IN21C-3718:
Archiving Software Systems: Approaches to Preserve Computational Capabilities

Tuesday, 16 December 2014
Todd A King, University of California Los Angeles, EPSS, Los Angeles, CA, United States
Abstract:
A great deal of effort is made to preserve scientific data. Not only because data is knowledge, but it is often costly to acquire and is sometimes collected under unique circumstances. Another part of the science enterprise is the development of software to process and analyze the data. Developed software is also a large investment and worthy of preservation. However, the long term preservation of software presents some challenges. Software often requires a specific technology stack to operate. This can include software, operating systems and hardware dependencies. One past approach to preserve computational capabilities is to maintain ancient hardware long past its typical viability. On an archive horizon of 100 years, this is not feasible. Another approach to preserve computational capabilities is to archive source code. While this can preserve details of the implementation and algorithms, it may not be possible to reproduce the technology stack needed to compile and run the resulting applications.

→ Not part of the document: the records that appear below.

O 2.381 0.278 6.299
O 11.309 1.328 6.259
In 1.392 11.428 6.298
O 8.696 8.119 6.45
Ga 9.385 9.98 6.543
O 7.552 10.367 6.569
Ga 6.853 8.45 6.676
Ga 1.106 7.46 6.907
O 5.213 2.736 7.035
O 10.037 11.783 6.962
Ga 4.369 10.761 7.055
O 11.135 9.424 7.243
Ga 1.943 1.73 7.386
O 8.858 2.485 7.368
O 9.893 5.935 7.412
O 2.697 10.278 7.438
Zn 5.844 0.848 7.469
O 12.345 7.031 7.498
O 4.438 5.954 7.584
Ga 12.116 5.167 7.684
O 5.439 9.316 7.669
O 5.186 12.065 8.146
In 10.896 1.924 8.185
Ga 4.966 4.215 8.163
O 6.97 7.273 8.203
O 0.483 11.747 8.215
Zn 6.708 10.801 8.297
O 0.337 1.827 8.365
O 2.13 7.785 8.397
Ga 8.756 6.946 8.525
In 11.47 11.212 8.454
O 0.752 4.904 8.649
O 11.281 3.882 8.777
O 2.958 1.139 8.85
Ga 7.777 2.725 8.869
Ga 11.568 8.058 8.896
O 7.094 1.005 9.04
O 3.378 3.873 9.015
In 5.049 7.73 9.026
O 6.537 4.093 9.131
In 2.547 5.819 9.087
O 9.704 8.452 9.242
O 11.149 0.236 9.294
In 2.075 9.751 9.431
O 12.634 9.451 9.589
O 8.031 10.979 9.598
In 1.063 0.237 9.711
Zn 0.288 3.384 9.744
Zn 4.283 12.736 9.89
O 8.649 5.935 10.095
O 3.999 9.152 10.112
Ga 3.255 2.486 10.196
O 9.058 2.963 10.151
O 4.531 6.08 10.233
O 11.643 6.656 10.241
O 2.547 11.745 10.256
Ga 7.467 12.646 10.296
Ga 9.188 9.798 10.406
In 10.338 4.774 10.489
In 6.671 5.65 10.648
O 10.683 10.919 10.597
O 4.762 1.625 10.786
O 1.416 2.15 10.815
O 6.504 7.851 11.013
O 5.886 12.073 11.034
O 1.856 6.183 11.1
Ga 10.777 12.87 11.057
O 8.859 0.169 11.379
O 12.405 4.304 11.421
Ga 0.043 6.075 11.377
Ga 12.478 10.2 11.361
O 1.354 9.663 11.603
O 12.642 12.225 11.588
Ga 9.056 2.053 11.748
O 10.88 1.635 11.806
O 3.281 3.479 12.017
In 4.897 9.093 11.955
O 8.864 9.328 12.143
In 3.63 5.595 12.169
Zn 2.411 11.285 12.197
O 5.713 4.772 12.294
O 9.89 4.231 12.52
Ga 7.601 8.05 12.512
O 2.271 0.415 12.621
In 5.337 2.588 12.565
Ga 1.971 2.264 12.66
O 7.598 2.402 12.834
Zn 1.792 8.21 12.793
Ga 5.432 12.113 12.803
O 3.716 7.638 12.883
O 11.7 9.664 12.917
O 4.146 10.819 12.88

A periodic cell (Ga36In24NO101Zn12, net moment 1 μB), relaxed in HSE06:
174
Lattice="12.9499 0 0 0 12.9499 0 0 0 12.9499" pbc="T T T"
In 11.625 3.138 0.135
O 7.915 6.388 0.244
O 0.158 6.899 0.154
Ga 0.321 12.812 0.336
Zn 9.953 10.393 0.422
O 0.271 1.778 0.506
O 6.308 8.803 0.603
O 5 0.758 0.679
Zn 9.573 5.604 0.827
O 6.731 11.385 0.936
O 1.493 11.549 1.169
In 6.524 5.166 1.26
O 3.071 5.487 1.401
O 10.094 2.011 1.46
O 2.634 2.443 1.541
In 12.12 8.336 1.513
O 9.473 11.999 1.497
In 3.003 0.164 1.649
Ga 8.343 2.503 1.598
O 5.457 3.39 1.682
O 12.582 4.176 1.69
In 1.054 5.651 1.759
O 1.866 8.299 1.83
O 12.125 12.538 1.825
Ga 7.762 12.479 1.918
O 10.441 6.883 1.964
In 3.91 7.735 2.105
Ga 6.577 9.846 2.128
O 8.262 4.267 2.211
O 10.154 9.555 2.215
Ga 10.889 0.758 2.538
O 7.405 1.187 2.496
Zn 5.475 1.296 2.646
In 0.753 2.47 2.579
O 5.609 6.495 2.554
In 3.685 3.927 2.745
O 4.91 9.542 2.853
O 7.695 8.469 3.036
O 4.441 12.473 2.968
Ga 9.496 8.1 3.113
In 0.574 11.53 3.102
O 0.108 6.814 3.16
O 12.797 9.466 3.201
Ga 9.579 11.057 3.241
O 1.639 0.594 3.275
O 7.618 11.212 3.365
O 12.005 1.903 3.534
Zn 11.416 5.954 3.543
O 1.644 4.165 3.612
Ga 1.332 8.222 3.685
Ga 4.088 10.89 3.839
Ga 6.684 7.157 3.877
O 10.171 12.699 3.945
O 4.399 2.165 4.03
Ga 8.488 4.271 4.097
O 3.06 7.605 4.059
N 2.248 10.89 4.328
O 9.248 2.502 4.405
O 8.085 6.108 4.464
O 4.435 4.774 4.591
O 10.258 4.89 4.612
O 10.6 7.565 4.555
Zn 2.817 1.226 4.715
O 9.936 10.097 4.758
In 11.189 3.018 5.023
O 7.063 3.489 5.088
In 11.838 9.319 5.166
O 12.499 11.514 5.197
Zn 6.898 11.722 5.195
Ga 5.247 3.275 5.26
O 5.783 7.668 5.369
O 5.037 11.097 5.401
Ga 1.4 4.367 5.464
O 0.808 8.613 5.536
In 3.97 6.517 5.584
Ga 11.008 12.598 5.599
Ga 8.085 2.012 5.742
Ga 9.478 6.586 5.729
O 6.976 0.585 5.865
O 2.283 2.89 6.024
O 12.555 4.312 6.016
O 1.956 5.99 6.137
O 11.307 1.336 6.246
O 2.361 0.287 6.298
In 1.39 11.444 6.311
O 8.654 8.179 6.37
Ga 9.377 9.995 6.52
O 7.548 10.404 6.576
Ga 6.837 8.479 6.665
Ga 1.091 7.437 6.911
O 5.221 2.761 7.024
O 10.056 11.781 6.957
Ga 4.364 10.769 7.057
O 11.122 9.419 7.24
Ga 1.944 1.735 7.388
O 8.862 2.481 7.381
O 9.793 5.971 7.417
O 2.69 10.293 7.449
Zn 5.857 0.863 7.469
O 12.334 6.989 7.518
O 4.444 5.968 7.585
Ga 12.193 5.124 7.692
O 5.43 9.327 7.67
O 5.182 12.077 8.137
In 10.912 1.922 8.169
Ga 4.974 4.228 8.158
O 6.975 7.321 8.202
O 0.465 11.759 8.213
Zn 6.705 10.816 8.297
O 0.344 1.821 8.373
O 2.102 7.773 8.404
In 11.467 11.205 8.45
Ga 8.726 6.938 8.581
O 0.799 4.875 8.662
O 2.967 1.152 8.845
O 11.276 3.888 8.754
Ga 7.786 2.736 8.877
Ga 11.557 8.041 8.902
O 7.096 1.02 9.049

This future forward dilemma has a solution. Technology used to create clouds and process big data can also be used to archive and preserve computational capabilities. We explore how basic hardware, virtual machines, containers and appropriate metadata can be used to preserve computational capabilities and to archive functional software systems. In conjunction with data archives, this provides scientist with both the data and capability to reproduce the processing and analysis used to generate past scientific results.